Passage shown:
Introduction to Victorian Print Culture & the Pre-Raphaelite Brotherhood
Nineteenth-century book production was a collaborative endeavor, and the end product was a multi-sensory art object. These intersections of collaboration and senses parallel the Pre-Raphaelite Brotherhood’s aesthetic and philosophical tenets. The collaborative aspect is linked to the formation of the Brotherhood, founded on a common dissatisfaction with contemporary art and a shared vision of what art could be. The Victorian sensorium connected senses to different mental and emotional faculties, and the Pre-Raphaelites believed their art had a similar power in addition to transcending the reality of the modern world. The combination—rather than isolation and denial—of the senses engaged through the book also parallels the integration and equality of media in Pre-Raphaelite books.
Through an analysis of Victorian senses and embodiment, this exhibit establishes the book as a ‘container’ for Pre-Raphaelite artistic practice and, thus, as an access point to multiple arts (poetry, illustration, typography/typeface, and bindings). These elements qualify the book as an integrated art object itself. However, the reader's engagement with the book's visual and tactile elements places it in a distinct category between art and craft. The emotional intensity of Pre-Raphaelite art is best encapsulated on the printed page; the content works in conjunction with the form. In the context of this exhibition, the term ‘Pre-Raphaelite book’ refers to books with one or more elements created by members of the inner and outer Pre-Raphaelite circle. This exhibition analyzes the most comprehensive Pre-Raphaelite book, an 1857 publication of Alfred, Lord Tennyson (b. 1809 – d. 1892) poetry, simply titled Poems (known informally, and referred to from now on, as the Moxon Tennyson), and other books by the Pre-Raphaelites and their later associates from the University of Victoria’s Special Collections and Archives. This case study locates these books in relation to both the Victorian sensorium and Pre-Raphaelite artistic practice.

Your goal:
According to the introduction to Victorian print culture and the Pre-Raphaelite Brotherhood, by what informal name is the 1857 publication titled Poems known?

Supplied entries:

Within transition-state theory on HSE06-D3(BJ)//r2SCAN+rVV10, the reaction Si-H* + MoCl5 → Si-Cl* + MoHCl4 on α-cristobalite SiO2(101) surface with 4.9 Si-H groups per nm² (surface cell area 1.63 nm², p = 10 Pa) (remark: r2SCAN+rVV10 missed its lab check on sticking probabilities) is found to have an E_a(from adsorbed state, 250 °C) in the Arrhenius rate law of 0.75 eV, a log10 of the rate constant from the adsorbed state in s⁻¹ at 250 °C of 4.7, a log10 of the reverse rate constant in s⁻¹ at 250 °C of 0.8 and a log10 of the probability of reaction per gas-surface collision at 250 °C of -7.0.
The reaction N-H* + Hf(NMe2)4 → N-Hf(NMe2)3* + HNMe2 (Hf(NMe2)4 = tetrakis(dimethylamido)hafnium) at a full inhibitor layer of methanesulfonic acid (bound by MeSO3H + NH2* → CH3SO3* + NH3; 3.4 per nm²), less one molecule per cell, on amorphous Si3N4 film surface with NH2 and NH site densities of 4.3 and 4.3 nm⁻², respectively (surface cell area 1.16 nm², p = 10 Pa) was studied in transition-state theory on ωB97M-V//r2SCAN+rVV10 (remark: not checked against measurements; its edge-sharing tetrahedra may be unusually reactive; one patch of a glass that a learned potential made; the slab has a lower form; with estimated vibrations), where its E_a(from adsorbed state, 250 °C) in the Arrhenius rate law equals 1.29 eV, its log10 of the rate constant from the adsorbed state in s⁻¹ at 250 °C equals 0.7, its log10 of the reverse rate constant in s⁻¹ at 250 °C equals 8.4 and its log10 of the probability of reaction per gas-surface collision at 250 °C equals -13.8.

==

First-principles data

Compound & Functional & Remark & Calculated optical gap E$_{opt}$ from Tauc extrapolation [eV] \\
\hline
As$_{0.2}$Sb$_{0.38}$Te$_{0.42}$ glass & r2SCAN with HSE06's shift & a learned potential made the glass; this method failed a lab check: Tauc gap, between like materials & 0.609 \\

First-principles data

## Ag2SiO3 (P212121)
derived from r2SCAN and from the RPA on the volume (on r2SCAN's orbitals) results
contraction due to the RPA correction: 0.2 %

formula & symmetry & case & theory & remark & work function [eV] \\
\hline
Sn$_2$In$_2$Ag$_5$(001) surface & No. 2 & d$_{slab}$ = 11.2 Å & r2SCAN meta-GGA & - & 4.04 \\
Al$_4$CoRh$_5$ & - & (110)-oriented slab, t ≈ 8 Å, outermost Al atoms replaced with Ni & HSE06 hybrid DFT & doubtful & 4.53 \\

Reply:
The Moxon Tennyson